Lammerding sent the 1st Battalion of the Der Führer Regiment in the frontline to take back Bayeux. The operation was a huge failure. After two days of fighting, the Regiment had lost 600 men. Dieckmann died, decapitated by a Sherman’s shell (he is buried at the German Cemetery of La Cambe near Bayeux and Omaha Beach). Heinz Lammerding, the Das Reich General was wounded during the bombardments and was evacuated from the frontline. Even during the battles, the Das Reich’s soldiers continued to hunt the Free French Fighters!
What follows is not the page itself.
Calculated properties

MACE-MPA-0 (machine-learned potential) gives cubic LiCaHfNbO<sub>6</sub> [F-43m, cubic] a V/N of 13 Å3/atom. PBE+D3(BJ) gives rhombohedral Ta<sub>4</sub>SnSe<sub>10</sub> (tantalum tin selenide) [R3m, rhombohedral] (biaxial ε<sub>∥</sub> = -1.2%, (0001) plane) a V/N of 22 Å3/atom. GFN1-xTB (tight binding) gives Ga2AlAs3 [Imm2] (-1.6% biaxial strain in the (001) plane) a V/N of 23 Å3/atom. GFN1-xTB (tight binding) gives CSi3 [P3m1] a V/N of 16 Å3/atom. r²SCAN predicts that rhombohedral ordered In<sub>0.4</sub>Ga<sub>0.2</sub>Al<sub>0.4</sub>P [R3m, rhombohedral] has a V/N of 22 Å3/atom. PBEsol predicts that Ag2TeO3 [C2/m] (-2% uniaxial strain along [100]) has a V/N of 18 Å3/atom. Experiment gives unstrained Ag2TeO3 (P21/c) a volume of 15.13 Å³/atom (diffraction). PBEsol gives hexagonal Al-Nb compound AlNb<sub>2</sub> [P6<sub>3</sub>/mmc, hexagonal] a V/N of 17 Å3/atom. PBEsol gives YNbO4 [P21/c] (+2.4% biaxial strain in the (001) plane) a V/N of 13 Å3/atom. Experiment gives unstrained YNbO4 (C2/c) a volume of 12.36 Å³/atom (diffraction). PBE+D3(BJ) gives cubic tin ditelluride [Fd-3m, cubic] a V/N of 32 Å3/atom. PET-OMat-S (machine-learned potential) gives monoclinic ordered In<sub>0.375</sub>Ga<sub>0.5</sub>Al<sub>0.125</sub>As [Pm, monoclinic] (biaxial ε<sub>∥</sub> = +2%, (001) plane) a V/N of 27 Å3/atom. PBE gives antiperovskite Ti<sub>3</sub>AlN (biaxial ε<sub>∥</sub> = -0.75%, (001) plane) a V/N of 14 Å3/atom. PBEsol gives cubic NaMo<sub>2</sub>O<sub>4</sub> (sodium molybdenum oxide) [Fd-3m, cubic] (remark: not the ground state) a V/N of 12 Å3/atom. CHGNet 0.3.0 (machine-learned potential) predicts that hexagonal tantalum nitride [P6<sub>3</sub>mc, hexagonal] (at 8 GPa) (remark: doubtful: it relaxed to a cell whose proportions differ from the given one's by over 8%) has a V/N of 13 Å3/atom. Experiment gives TaN (P6/mmm) at ambient pressure a volume of 11.31 Å³/atom (diffraction). PBE gives monoclinic Si<sub>11</sub>C [Pm, monoclinic] a V/N of 19 Å3/atom. PBEsol gives trigonal TiW<sub>2</sub>CN<sub>2</sub> [P3m1, trigonal] (at 2 GPa) a V/N of 12 Å3/atom. PET-OMAD-S (machine-learned potential) predicts that boron carbide (B<sub>13</sub>C<sub>2</sub>) (at 8 GPa) has a V/N of 7 Å3/atom. rigid-ion Morse (force field) gives orthorhombic ordered Sn<sub>0.5</sub>Ge<sub>0.5</sub>O<sub>2</sub> [Pmn2<sub>1</sub>, orthorhombic] (biaxial ε<sub>∥</sub> = +1%, (010) plane) a V/N of 11 Å3/atom. r²SCAN gives rock-salt calcium telluride (uniaxially strained by -2% along [001]) a V/N of 32 Å3/atom. Experimentally, unstrained CaTe (Fm-3m) has a volume of 31.93 Å³/atom (diffraction). r²SCAN gives monoclinic ordered CdSe<sub>0.25</sub>S<sub>0.25</sub>Te<sub>0.5</sub> [Pm, monoclinic] (biaxial ε<sub>∥</sub> = +2.4%, (001) plane) a V/N of 32 Å3/atom. SevenNet-l3i5 (machine-learned potential) gives trigonal Nb<sub>5</sub>MoC<sub>3</sub>N<sub>3</sub> [P3m1, trigonal] (biaxial ε<sub>∥</sub> = -1.5%, (0001) plane) a V/N of 11 Å3/atom. r²SCAN+rVV10 gives tetragonal LaOBiSe<sub>2</sub> [P4/nmm, tetragonal] a V/N of 25 Å3/atom. PET-OMat-S (machine-learned potential) predicts that α-nickel(II) sulfide has a V/N of 13 Å3/atom. In the lab, it shows a volume of 13.71 Å³/atom (300 K, diffraction). PBE predicts that tetragonal InBAs<sub>2</sub> [P-4m2, tetragonal] (biaxial ε<sub>∥</sub> = +3%, (001) plane) has a V/N of 22 Å3/atom. PBEsol predicts that cubic aluminum antimonide has a V/N of 29 Å3/atom. In experiments on AlSb (F-43m), the volume is 28.86 Å³/atom (diffraction). LDA gives zinc-blende gallium antimonide a V/N of 28 Å3/atom. PET-OMat-S (machine-learned potential) predicts that tetragonal Pb<sub>2</sub>BiVO<sub>6</sub> (lead bismuth vanadium oxide) [P4/mmm, tetragonal] (at 2 GPa) (remark: not the ground state) has a V/N of 15 Å3/atom. Measurements on Pb2BiVO6 (Pc) at ambient pressure find a volume of 16.36 Å³/atom (diffraction). PBEsol gives rhombohedral Bi<sub>2</sub>RuFeO<sub>6</sub> (bismuth ruthenium iron oxide) [R3, rhombohedral] a V/N of 12 Å3/atom. r²SCAN predicts that Si2GeO6 [C222] (-2% biaxial strain in the (010) plane) has a V/N of 14 Å3/atom. PET-OMat-S (machine-learned potential) gives NaLiNb2O6 [R3] a V/N of 12 Å3/atom. SevenNet-0 (machine-learned potential) gives β-potassium carbonate [C2/c, monoclinic] a V/N of 16 Å3/atom. When K2CO3 (P21/c) is measured, the volume is 15.71 Å³/atom (diffraction). CHGNet 0.3.0 (machine-learned potential) predicts that tetragonal La<sub>2</sub>FeScO<sub>6</sub> (lanthanum iron scandium oxide) [P4/mmm, tetragonal] has a V/N of 13 Å3/atom. r²SCAN+SOC predicts that CuAu-ordered GaSb<sub>0.5</sub>As<sub>0.5</sub> [P-4m2, tetragonal] (biaxial ε<sub>∥</sub> = -0.5%, (001) plane) has a V/N of 26 Å3/atom.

On the 13th of August 1944, 18 people were killed in the village of Tourouvre in the Orne department. American war prisoners were killed by the Das Reich on the pretext they looked like Jewish.

After the battle of the “Falaise-Chambois Pocket” the German headquarters retreated on the other side of the Seine river, the Das Reich Division went on leave in Germany before taking part in the Battle of the Bulge.

After the war, Lammerding had a good life. He created a company which was specialised in construction works, and spent the rest of his life near Dusseldorf. He could be found easily in the telephone directory! He died at the age of 66 in Bavaria on the 13th of January 1971. He was never to be worried, even after many extradition requests, all rejected by the German Federal Authorities.

In 1978, Otto Kahn died in Munich aged 69 without ever answering for his crimes.

In 1953 Heinz Barth, who lost an arm during the battle of Normandy, was sentenced to death by absentia at the Bordeaux trial. In 1983 he was sentenced to life imprisonment by Germany. Barth was released in 1997 in the name of the national reconciliation! He died peacefully in 2007 at Gransee in his native village.

From 1943, some of the German Officers from the Wehrmacht started to plot against Hitler and other started to loose their faith in him. As for Field Marshal Erwin Rommel, well known as the Desert Fox, he was in charge of the Atlantic Wall in Western Europe. In June 1944 Adolf Hitler summoned him to meet him at the Wolf Lair - W2 near Soissons (France) to talk about the German counterattack in Normandy. "I have to talk to you about what happened at Oradour-Sur-Glane. I'm asking for the permission to punish the Das Reich which made unacceptable reprisals. This kind of things dishonour the German uniform". Erwin Rommel on the 17th of June 1944

Around 15 000 men were enlisted in the Das Reich, only few have answered of their crimes. Some were sentenced to die or to perpetuity, but were amnestied or their years in prison reduced for the national reconciliation or because of the cold war.